While Gold Fame Citrus is about natural disaster and energy crises, author Claire Vaye Watkins seems more interested in humanity’s ability to create new beginnings. For those who saw the 2015 blockbuster Mad Max: Fury Road prior to reading Gold Fame Citrus, this novel will certainly conjure familiar images of vast deserts and isolated people in strange clothing. But, Watkins’ characters beg us to rekindle our sense of wonder and our love for humanity. While water is scarce and blueberries are precious delicacies, Luz, the story’s protagonist, reminds us that humans have an insane, beautiful knack for building community.
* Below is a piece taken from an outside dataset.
DFT results

According to r²SCAN+rVV10, the reaction Si-O + H2S → Si-SH + H-O of one molecule with one Si-O bond in organosilica glass (SiCOH) with Si:CH3 = 3:2 (model composition Si27C18O45H54) (one bond chosen for a low TS, 1.63 Å long, coordination 3 O + 1 C at the attacked Si and 2 Si at the leaving O, angle at that O 140°) (remark: barely checked against measurements; the glass is a bond-switching model; probably about 0.2 eV too low, to judge by coupled cluster on molecules) has a transition-state energy (relative to the free gas and the empty glass) of 1.38 eV and an activation barrier (from the molecule's lowest state beside the bond) of 1.79 eV.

While the novel certainly contains warnings about ecological irresponsibility, it is a book about creating a family despite the shortcomings of society. The novel is not without its imperfect characters: irresponsible parents, selfish lovers, faulty leaders, and paranoid wanderers. While so much is broken from the start of this novel, Luz able to receive the support of good people in her flawed little desert village. The character Dallas helps her learn how to be a mother and develop the strength to survive the desert. By teaching Luz to ask questions, Dallas affirms Luz’s inner strength. After Luz spends time learning from Dallas, her whole view of self shifts. The narrator says, “All that time he let her [Luz] think she was the flimsy one. At night, the dunes sang.”

This book is an imperfect, but beautiful example of why we value our SouthBound lecture series. All artistic communities need the support of good people who have been doing what they love for a long time. Likewise, words of wisdom and advice help the young artists learn how to find their way and remind the seasoned artists of their joy and passion. Rick Bragg reminded us to look back at our roots; to appreciate the people who have shaped and molded us. Adrian Matejka taught us to tell old stories in new ways. And Tom Franklin & Beth Ann Fennelly reminded us through their work that history is also the story of individual people; people who wrote letters and diaries about natural disasters. We are incredibly excited to hear from Claire Vaye Watkins on April 21st. Gold Fame Citrus has so much to teach us about ourselves, our art, and our own inner strength. We are thrilled to welcome Claire Vaye Watkins into our community to encourage and inspire us.